Having more fun in snow with the fat e-bike
Having more fun in snow with the fat e-bike
Winter is almost over, but spring conditions in certain parts of the country are a great time to get the kids out for some last minute snow adventures since it is generally warmer. Riding the fat e-bike is also a great alternative activity for families who travel to the mountains for spring break, but don’t have the legs for seven straight days of skiing.
But riding this bulky bike will inevitably encounter a lot of trouble, here are some tips I’ve collected to help you avoid various problems and get more fun riding in the snow.
1) Charge your battery to 100% before you go out
Charge everything to 100% and if it’s been sitting on the charger for more than 24 hours, unplug it, wait a minute and plug the charger back in, to top the battery off.
2) Keep your ebike & battery nice and warm before you go out
Lithium batteries can lose up to half of their capacity when they are really cold. So, push your bike inside after each ride to avoid the worst things that can happen: frozen bearings, derailleurs, brakes and chains.
3) Point the front wheel where you want to go but don’t expect to get there :
Depending on the snow conditions your front tire might go where you want or it might go somewhere else. Keep your body loose and prepare to compensate and constantly redirect the bike. If your body position is straight up and down and you turn the front wheel violently it will tend to slide straight. If you’re trapped in a deep frozen rut and try to steer out of it the bike will most likely just follow the rut.
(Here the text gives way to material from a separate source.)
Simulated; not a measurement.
{"formula": "SrAl2", "space_group": "Imma", "property": "Seebeck coefficient against doping and temperature", "of": {"carriers": "holes"}, "method": {"name": "Boltzmann equation at a constant relaxation time, on r²SCAN's bands with spin–orbit coupling", "program": "Our DFT code and BoltzTraP2 26.3.1", "known_error": "In our tests on six undoped semimetals at 300 K, it had the wrong sign in four, and missed the measured coefficients by 9 to 177 μV/K. In later tests with our DFT code on ScAs and WSi₂, whose bands overlap by over 1 eV, it had the right signs, and missed their small coefficients by up to 7 μV/K. Our only test on a doped crystal whose bands overlap by over 0.1 eV in r²SCAN was Cu₃SbSe₄, which is really a semiconductor, and there it missed measured coefficients by up to 340 μV/K."}, "notes": ["Each mass is that of one parabolic band with as many holes and the same conductivity or Seebeck coefficient. Those are of the holes alone, and count the undoped crystal's own among them.", "The values without an axis are for grains of all orientations side by side.", "While one sign of carrier conducts, the coefficient depends on how the relaxation time changes with energy, and not on its length. The second set of values has scattering in proportion to the density of states, which in doped crystals missed measurements by more, nearly always falling short, and sometimes had the wrong sign. Among undoped semimetals it had the measured sign in CoSi, NbP, NbAs, TaAs and ScAs, but on r²SCAN's bands not in Fe₂VAl.", "Doping only moves the Fermi level in the static crystal's bands, which is crude at 10²¹ per cm³. Phonon drag and polarons are left out, and whether the crystal can be so doped or so heated isn't calculated."], "caution": "Some of these results are doubtful; see the notes after them.", "structure": {"cell": {"a": 4.805, "b": 7.934, "c": 7.906}, "sites": [["Sr", "4e", 0, 0.25, 0.0509], ["Al", "8h", 0, 0.0691, 0.6609]], "relaxed_in": "r²SCAN", "starting_structure": "a calculated one from the Materials Project"}, "values": {"seebeck_coefficient_microvolt_per_K": null}, "ground_state": {"method": "r²SCAN", "program": "our DFT code", "energy_above_hull_meV_per_atom": 0, "magnetic_order": "none"}, "notes_on_the_results": {"notes": ["The interpolation puts a band edge 66 meV beyond every calculated level, which is more than our check allows. So the figures are only a guide, and aren't counted as this crystal's values.", "The undoped crystal's own electrons and holes change the coefficient by 10 μV/K or more up to 10²⁰ per cm³ at 300 K, up to 10²¹ at 600 K and up to 10²¹ at 900 K, and the second set's often at heavier doping and lower temperature too. Those values, of which some even have their sign reversed, hang on the overlap, and on giving electrons and holes the same relaxation time. r²SCAN can close a real gap.", "The bands have an overlap of 0.94 eV, against an overlap of 0.94 eV without spin–orbit coupling. A narrow gap or an overlap can change much with the method, and these results with it.", "Within 0.3 eV of their top, the valence bands have maxima at the zone-boundary point k = (0, 1, 0) (one valley), at the zone-boundary point k = (0, 1, 0) (one valley, 0.15 eV lower) and at a point near k = (0.19, 0.89, 0.01) (4 valleys, 0.28 eV lower). Here k is in the reciprocal axes of the conventional cell. Valleys with a barrier of under 15 meV between them count as one.", "BoltzTraP2 interpolated the bands from 813 k-points that symmetry leaves distinct, and misses further points in and around the overlap by about 6 meV.", "If the real crystal has a gap, even HSE06 may leave it too narrow or closed, since the structure was relaxed without one, which can move the bonds that set it.", "The undoped values hang on the overlap, and the coefficient above all on the assumption that electrons and holes have the same relaxation time. At 300, 600 and 900 K the two sets disagree even in its sign, so the bands alone don't settle it.", "The highest power factor is sought among the dopings of 10¹⁷ to 10²¹ per cm³ that give the coefficient the carriers' own sign, and leave the Fermi level within 0.5 eV of the overlap. At 300, 600 and 900 K it is still rising at one of those limits. At 300, 600 and 900 K its coefficient is under 100 μV/K in size, so the carriers' own conduction of heat would leave a poor thermoelectric.", "The remaining notes are on the crystal's structure and ground state.", "Only estimates put some other structures of this formula higher, so one may still be lower. They rest partly on a stored DFT result in VASP's r²SCAN, shifted by a fit to the scale of our DFT code's r²SCAN, and partly on a structure that a learned potential relaxed, and DFT didn't."]}, "run_times": {"this_property": ["Our DFT code, r²SCAN+SOC single point with band energies, 4 runs (6 atoms, 360 k-points): from 10 s (bands at 51 k-points) to 21 s (bands at 258 k-points) on 16 vCPUs (AMD EPYC), summing to 70 s.", "BoltzTraP2, band interpolation and Boltzmann transport (6 atoms, 8 bands, 813 irreducible k-points): 29 s on 4 vCPUs (AMD EPYC).", "BoltzTraP2, band interpolation and search for valleys (6 atoms, 8 bands, 813 irreducible k-points): 20 s on 4 vCPUs (Intel Xeon).", "Together these used 22 vCPU-minutes."]}}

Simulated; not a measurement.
{"formula": "Na3GdI2Br4", "space_group": "C2", "property": "magnetic ordering temperature, exchange couplings and magnons", "method": {"name": "r²SCAN+rVV10 fit to collinear orders' energies, with a classical Monte Carlo", "program": "The DFT code and UppASD 6.0.2", "known_error": "Our tests had too few crystals with such spins to give its error."}, "notes": ["These values belong to the calculated collinear order, which may well not be the real one, and another order would have others.", "The couplings are from the energies of collinear orders, with the relaxed crystal held. 14 runs were made, in cells of up to 40 atoms. The k-meshes have 8 to 18 points.", "The model leaves out anisotropy, which can hold a collinear order against a small gain.", "The Curie–Weiss temperature is much rougher than an ordering temperature, and can have the wrong sign where couplings compete.", "A coupling's neighbours are the number of such pairs that an atom of its first site has, on average.", "With the same couplings, quantum spins S would have mean-field and Curie–Weiss temperatures (S + 1)/S times as large as these classical ones.", "The model leaves out the spins' dipolar energy, which matters where they order at a few kelvin.", "The values leave out spin–orbit coupling.", "The remaining notes are on the crystal's structure and ground state.", "The gap of a halide in r²SCAN+rVV10 is typically 25 to 35% too narrow, by our tests.", "With spin–orbit coupling a gap in r²SCAN+rVV10 is usually too narrow, so it needn't be nearer the real one than the gap without.", "r²SCAN+rVV10 can choose the wrong magnetic order, or give one to a crystal that really has none."], "caution": "Some of these results are doubtful; see the notes after them.", "structure": {"cell": {"a": 7.532, "b": 12.646, "c": 7.506, "beta": 112.36}, "sites": [["Na", "2a", 0, 0, 0], ["Na", "2a", 0, 0.322, 0], ["Na", "2b", 0, 0.4932, 0.5], ["Gd", "2a", 0, 0.6726, 0], ["I", "4c", 0.258, 0.5021, 0.2624], ["Br", "4c", 0.226, 0.6613, 0.7719], ["Br", "4c", 0.2501, 0.8296, 0.2284]], "relaxed_in": "r²SCAN+rVV10", "starting_structure": "a calculated one, made by putting other elements into a structure from the Materials Project or the Crystallography Open Database and relaxing it with the learned potential PET-OMat"}, "values": {"curie_temperature_K": null, "mean_field_temperature_K": null, "curie_weiss_temperature_K": -0.19, "model_keeps_the_order": false, "magnon_bandwidth_meV": null, "mean_spins_with_what_they_induce_μB": {"Gd": 7.0}, "chief_couplings": [{"pair": "Gd–Gd", "distance_Å": 7.36, "neighbours": 4, "J_meV": 0.0}, {"pair": "Gd–Gd", "distance_Å": 7.51, "neighbours": 2, "J_meV": 0.0}, {"pair": "Gd–Gd", "distance_Å": 7.53, "neighbours": 2, "J_meV": 0.0}, {"pair": "Gd–Gd", "distance_Å": 8.37, "neighbours": 2, "J_meV": -0.02}]}, "ground_state": {"method": "r²SCAN+rVV10", "program": "dft", "energy_above_hull_meV_per_atom": 20, "magnetic_order": "ferromagnetic", "kind_of_order_is_decided_in_this_method": false}, "notes_on_the_results": {"notes": ["They are fitted to E = −Σ J e·e over pairs of unit vectors, so a positive J favours parallel spins. There are 4 couplings, out to 8.4 Å, which take in those of longer bonds. The fit misses the energies by 0.00 meV per spin, where those energies span 0.05 meV per spin.", "All of one atom's couplings add up to: Gd −0.05 meV.", "Cooled in UppASD, the model ends in another collinear order, 0.04 meV per spin below this order. In that state the Gd–Gd pairs at 7.36 Å that are parallel in this order have a mean cosine of −1.00, and the Gd–Gd pairs at 8.37 Å that are parallel in this order have a mean cosine of −1.00.", "In a classical Monte Carlo (UppASD) the cooled state orders at 0.08 K, against 0.16 K in mean field. Since that state isn't the collinear order that was calculated, neither of its temperatures is given as a value. In one direction the order has next to no stiffness, so the Monte Carlo's figure depends much on the shape of the sample that was simulated, and isn't given as a value.", "The remaining notes are on the crystal's structure and ground state.", "The magnetic order is undecided, since the lowest states are too close to rank with confidence. The spins lie 7.4 Å or more apart and hardly couple, so they would be paramagnetic at all but the lowest temperatures."]}, "run_times": {"this_property": ["r²SCAN+rVV10 single point, 14 runs (spin-polarised): from 7 s (20 atoms, 16 k-points) to 46 s (40 atoms, 9 k-points) on 16 vCPUs, summing to 5.0 min.", "UppASD, classical Heisenberg Monte Carlo temperature scan with the model's ground state (1 spin and 5 couplings per cell, supercells of some thousands of spins): 23 s on 16 vCPUs (Intel Xeon).", "Together these used 85 vCPU-minutes."]}}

4) Think of the whole riding experience as controlled skidding
After a while, you learn to predict where the back wheel will go (it will always slide downhill and opposite the direction the bike is leaned over in) and do appropriate leans and slides to get the bike pointed where you want it to. I never ever use the front brake and only the back.
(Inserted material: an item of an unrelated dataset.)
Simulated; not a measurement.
{"formula": "IrS2", "space_group": "C2/m", "property": "relaxed structure and formation energy", "method": {"name": "r²SCAN", "program": "dft", "known_error": "On compounds other than oxides and halides in our tests, it missed measured formation enthalpies by 0.06 eV per atom and volumes by 1.6% on average. Its competing phases and elements may have used any of our builds. Put on one zero, their energies agreed within 0.13 meV per atom in nine of ten, but about one magnetic run in fifty ended in another state."}, "notes": ["The values with spin–orbit coupling rest on a further run, with no atom moved. All the others leave it out.", "The hull is built from a list of measured and predicted phases of these elements, in the same method. Most of those were relaxed by a learned potential and then loosely by DFT, which in a few left the potential's cell as it was.", "In our tests the cohesive energies of 22 transition metals missed by 0.4 eV per atom on average, and a compound carries its elements' errors in proportion.", "The states at the Fermi level are averaged over about 0.1 eV.", "A label such as Ir1 counts that element's sites, in the structure's order.", "The formation energy is relative to fcc Ir and orthorhombic S₈."], "values": {"formation_energy_eV_per_atom": -0.471, "energy_above_hull_meV_per_atom": 49, "cohesive_energy_eV_per_atom": 4.82, "band_gap_eV": 0.0, "states_at_fermi_level_per_eV_per_atom": 0.35, "unenhanced_sommerfeld_coefficient_mJ_per_K2_per_mol_of_atoms": 0.83, "density_g_per_cm3": 8.52, "volume_Å3_per_atom": 16.65, "magnetic_order": "none", "formation_energy_with_spin_orbit_eV_per_atom": -0.47, "band_gap_with_spin_orbit_eV": 0.0, "states_at_fermi_level_with_spin_orbit_per_eV_per_atom": 0.36, "dimensions_of_bonding": 3, "is_polar": false, "nearest_neighbours_Å": {"Ir–S": 2.3}, "neighbours": {"Ir1": "6 S (2 at 2.36 and 4 at 2.37 Å) [IrS₆ octahedron, angles 82 to 98°]", "Ir2": "6 S at 2.30 to 2.41 Å [IrS₆ octahedron, angles 80 to 100°]", "S1": "3 Ir (2 at 2.34 and 1 at 2.36 Å) and 1 S at 2.82 Å", "S2": "3 Ir (2 at 2.38 and 1 at 2.41 Å) and 1 S at 2.82 Å", "S3": "3 Ir (1 at 2.30 and 2 at 2.37 Å) and 1 S at 2.53 Å"}, "shortest_distances_of_other_pairs_Å": {"Ir–Ir": 3.58}, "lowest_mixture_of_other_formulas": [{"formula": "Ir3S8", "space_group": "R-3", "share_of_atoms": 0.524, "formation_energy_eV_per_atom": -0.439, "structure_is_from": "the Materials Project"}, {"formula": "Ir2S3", "space_group": "Pbcn", "share_of_atoms": 0.476, "formation_energy_eV_per_atom": -0.505, "structure_is_from": "the Materials Project"}], "energy_above_that_mixture_meV_per_atom": -1}, "measured": ["Measured on IrS2 (Pnma): cohesive energy 4.77 eV per atom.", "Measured on IrS2 (Pnma): density 8.43 g/cm³ (298 K).", "Measured on IrS2 (orthorhombic, Pnma): formation enthalpy -133.1 kJ/mol, or -0.4598 eV/atom (298 K).", "Measured on IrS2 (Pnma): formation enthalpy -33 kcal/mol (298 K).", "Measured on IrS2 (Pnma): formation enthalpy -138 kJ/mol.", "Measured on IrS2 (Pnma): optical gap 0.9 eV (298 K).", "Measured on IrS2 (orthorhombic, Pnma): optical gap 0.9 eV (polycrystal, p-type).", "Measured on IrS2 (Pnma): optical gap 0.9 eV (300 K, direct).", "Measured on IrS2 (Pnma): volume 16.54 Å³/atom (diffraction)."], "structure": {"cell": {"a": 17.638, "b": 3.578, "c": 4.748, "beta": 90.24}, "sites": [["Ir", "2a", 0, 0, 0], ["Ir", "4i", 0.341, 0, 0.4924], ["S", "4i", 0.1211, 0, 0.7905], ["S", "4i", 0.2189, 0, 0.2628], ["S", "4i", 0.4572, 0, 0.7138]], "relaxed_in": "r²SCAN", "before_relaxation": {"source": "a calculated one from the Alexandria database", "space_group": "C2/m", "cell": {"a": 17.716, "b": 3.608, "c": 4.783, "beta": 90.51}, "sites": [["Ir", "2a", 0, 0, 0], ["Ir", "4i", 0.3411, 0, 0.4909], ["S", "4i", 0.1214, 0, 0.7908], ["S", "4i", 0.218, 0, 0.2651], ["S", "4i", 0.4575, 0, 0.7155]]}}, "notes_on_the_results": {"notes": ["DFT reaches this structure both by itself and after a learned potential has taken the relaxation's first steps. No distortion of lower symmetry was looked for, except any that an order of spins or orbitals brings, so the crystal may be unstable against one.", "Through its 6 S, Ir1 shares edges with 2 Ir, and corners with 8 Ir (Ir–S–Ir 120 to 123°). Through its 6 S, Ir2 shares edges with 4 Ir, and corners with 4 Ir (Ir–S–Ir 120 to 123°).", "The crystal lies 49 meV per atom above another structure of this formula, a measured one (COD 1538595) in space group Pnma. That structure has a formation energy of −0.520 eV per atom and 16.8 Å³ per atom, and is listed with 24 atoms in its primitive cell. On its own mesh of k-points, that structure's gap is 0.7 eV in r²SCAN (a full calculation, which looks between those k-points, may find it up to 1 eV narrower, or closed).", "No lower state came from starting with parallel spins."]}, "run_times": {"relaxation_and_ground_state": ["The learned potential PET-MAD, first guess at the structure, which DFT may not use (9 atoms): 23 s on 4 vCPUs (AMD EPYC).", "r²SCAN single point, 5 runs (9 atoms): from 9 s (200 k-points, light settings) to 22 s (200 k-points, spin-polarised, light settings) on 4 vCPUs (AMD EPYC), summing to 71 s.", "r²SCAN single point (9 atoms, 560 k-points): 8 s on 16 vCPUs (AMD EPYC).", "r²SCAN relaxation, 2 runs (9 atoms): 7 s (120 k-points, 5 steps) and 16 s (280 k-points, 10 steps) on 16 vCPUs (AMD EPYC).", "r²SCAN single point with band energies (9 atoms, 336 k-points, bands at 404 k-points): 12 s on 16 vCPUs (AMD EPYC).", "r²SCAN single point with density of states (9 atoms, 120 k-points, 960-point k-mesh for the density of states): 9 s on 16 vCPUs (AMD EPYC).", "r²SCAN+SOC single point with density of states (9 atoms, 120 k-points, 960-point k-mesh for the density of states): 24 s on 16 vCPUs (AMD EPYC).", "Together these used 27 vCPU-minutes."]}}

If you want to slow down and the rear brake is not working because it is wet from all the snow and Ice just head for the fresh powder and the bike will slow down pretty fast on it’s own. If you squeeze the front brake hard then you are almost guaranteed a wipeout.
5) Speed is your friend
The rotational stability from the wheels adds dramatically to the stability of the bike as a whole. The faster you go the more the fatty will ride up on the snow and the easier it will be to get it to go where you want it to. When there are no trees , open up the throttle and slide all over the place, when the trees are tight I take it easy and try to keep everything together.
It helps to forget about pedaling and just put all your weight on one foot and use your inside foot as stability to slide around corners with like motocross guys do. Don’t look at the trees, look at the open spaces that you want to go. This is particularly important when you lose control.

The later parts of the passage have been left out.